Economic uncertainty that is hampering most media won’t stop the growth in video games.

Revenue generated in the U.S. and Canada by the videogame industry, minus hardware sales, will grow at an average clip of 5.8% annually over the next five years, according to PricewaterhouseCoopers analysis due out Tuesday.

Such growth prospects exceed that of other media, with notable exceptions being online advertising and Internet access — the latter being driven by a continuing shift from dial-up to more expensive broadband.

Revenue from PC games will continue to decline, but console, hand-held and wireless games will more than make up the slack. Plus, in-game advertising will lead the category, with 13% growth annually for the next five years.

Video game advertising, which generated just $30 million in North America in 2004, will grow to $886 million this year and to $1.4 billion in 2013, according to PwC.

Advertising in videogames is more diverse, innovative, accountable and targeted than competing venues, said Stefanie Kane, a partner at PwC’s entertainment and media practice.
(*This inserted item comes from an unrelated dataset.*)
Approximate values from a learned model for possibly hypothetical materials

Calculations on amorphous Si63N37 at 2.608 g/cm³ with ML-r2SCAN+rVV10 (remark: a learned potential made the glass) yield a Young's modulus E of 172 GPa. Calculations on an InxGa1−xAs (x = 0.5625)/In0.375Al0.625As0.6875Sb0.3125 heterostructure, (001) orientation, at the in-plane lattice constant of AlAs0.9375P0.0625 with ML-HSE06 + spin-orbit coupling (remark: this method failed a lab check) yield a conduction band offset (second layer relative to the first layer) of 0.6 eV. Calculations on amorphous Hf0.4Si0.32Ba0.28O0.688N0.688 with ML-r2SCAN (remark: a learned potential made the glass) yield an ε_s of 15. Calculations on amorphous Si58Ta42 oxide with ML-r2SCAN (remark: a learned potential made the glass) yield a per-atom formation energy of -2.9 eV per atom. With ML-r2SCAN, we obtain for As4Rh4TiZr2 (space group #113) an intrinsic resistivity at 300 K of 106 uOhm cm. Calculations on Pm-3m YPt3(100) on P-3m1 La2O2S(0001), fit 3 with ML-r2SCAN+rVV10 (remark: this method failed a lab check) yield an ideal work of separation of 1.6 J m-2. With ML-r2SCAN, we obtain for C4Si4Ti7 (101) (space group #71) an E_vac − E_F of 4.0 eV. Calculations on MgSbZr (space group #129) with ML-r2SCAN+rVV10 yield a predicted E_gap of 0.0 eV. With ML-r2SCAN, we obtain for N4O3Si3Y2 melilite (001) a VBM depth below vacuum of 3.9 eV. Calculations on a rhodium monoarsenide/cadmium sulfide (0001) Schottky contact with ML-r2SCAN with HSE06 band edges (remark: this method failed a lab check) yield an n-type barrier height of 0.4 eV. With ML-r2SCAN+rVV10, we obtain for amorphous 58WO3-22SiO2-20MgO (mol%) (remark: a learned potential made the glass) a material density of 4.8 g/cm^3. With ML-r2SCAN+rVV10, we obtain for indium(101)/monolayer zirconium diselenide a rigid work of separation of 0.6 J m-2. Calculations on copper(001)/magnesium fluoride (101) with ML-r2SCAN+rVV10 (remark: this method failed a lab check) yield an ideal work of separation of 0.5 J m-2. Calculations on Be3Ti5 (space group #123) with ML-r2SCAN+D3 yield a shear modulus G of 68 GPa. With ML-HSE06 + spin-orbit coupling, we obtain for a gallium arsenide/InxAl1−xP (x = 0.875) heterostructure, (001) orientation, at the in-plane lattice constant of AlAs0.25P0.75 (remark: this method failed a lab check) a valence band offset (first layer relative to the second layer) of 0.4 eV. Calculations on the interface between Rh3La and a-ZrO2 with ML-r2SCAN (remark: a learned potential made the glass; this method failed a lab check) yield an EWF of 3.9 eV. Calculations on the AlInP2(112) [zincblende (110)]/boron phosphide (100) heterointerface, lattice match 2 with ML-r2SCAN+rVV10 with HSE06 band edges yield a valence band offset (film relative to the substrate) of -0.4 eV. With ML-r2SCAN, we obtain for Mn18Pd12Pt9Zr (space group #156) an intrinsic resistivity at 300 K of 32 uOhm cm. With ML-G0W0 with spin-orbit coupling, we obtain for Cl2HOP (space group #62) a predicted E_gap of 8.6 eV. Calculations on monolayer BiOCl on Cd(0001) with ML-r2SCAN+rVV10 yield a rigid work of separation of 0.3 J m-2. With ML-r2SCAN, we obtain for amorphous 76.7SnO2-11.1Ga2O3-12.2MgO (mol%) (remark: a learned potential made the glass) an ε_s of 14. Calculations on Ag3Au15Ba3Cs2 (0001) (space group #160) with ML-r2SCAN+rVV10 yield a surface energy γ of 0.3 J m-2. With ML-r2SCAN+rVV10, we obtain for NpGeTe2 (space group R-3m) an E_f of -0.7 eV per atom. Calculations on BGa4Sb5 (space group #115) with ML-r2SCAN yield a shear modulus G of 40 GPa. Calculations on P at the S position in Ga7S10 (space group #155) with ML-HSE06 (remark: further charges may be stable) yield a (+/0) charge transition level above the VBM of 0.7 eV. Calculations on a dilute Ge solute in Ru (space group #194) with ML-r2SCAN yield a solution energy referenced to the solute's elemental chemical potential of 0.2 eV. Calculations on BiF3N (space group #15) with ML-r2SCAN yield an electron band mass of 4 m_e. Calculations on Al2Mn6N (space group #225) with ML-r2SCAN, quasi-harmonic to first order yield a mean linear thermal expansion coefficient at 300 K from r2SCAN of 13 ppm/°C. Calculations on AgF8SrZn2 (space group #82) with ML-r2SCAN yield a Tr(κ_L)/3 of the isotopically pure material at 300 K (BTE, r2SCAN functional) of 1.1 W/mK. With ML-r2SCAN, we obtain for CsNaSe (102) (space group #129) a VBM depth below vacuum of 3.4 eV. Calculations on an O vacancy in BiLaO2S (space group #8) with ML-DD-RSH-CAM (remark: further charges may be stable) yield a (+/0) charge transition level above the VBM of 2.4 eV. Calculations on amorphous 46.1Al2O3-21.9SiO2-21.9TiO2-10.2Sc2O3 (mol%) with ML-HSE06 (remark: a learned potential made the glass) yield a predicted bandgap with tail states of 4.6 eV.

The report says the video game industry — without hardware — in North America will bring in $17.2 billion in sales this year, growing to $21.6 billion in 2013. By then, the game industry will be three times larger than the recorded music industry, which is expected to sink 4.4% annually to $7.2 billion in 2013.

By further comparison, filmed entertainment in North America will rise 3.4% a year to $45.1 billion in 2013 and the biggest media segment — TV subscriptions and license fees — will grow 5.4% annually to $97.3 billion during that frame.

Kane says that the “unlimited hours of fun” after an initial purchase of a game is one reason that cost-conscious consumers will keep buying games even in economic rough patches.

She also said that videogames are beginning to transcend demographics, with casual games being played by older generations and females, even if hard-core gamers remain young males.

Globally, the videogame market will grow at a 7.4% compound annual rate to $73.5 billion in 2013, according to PwC.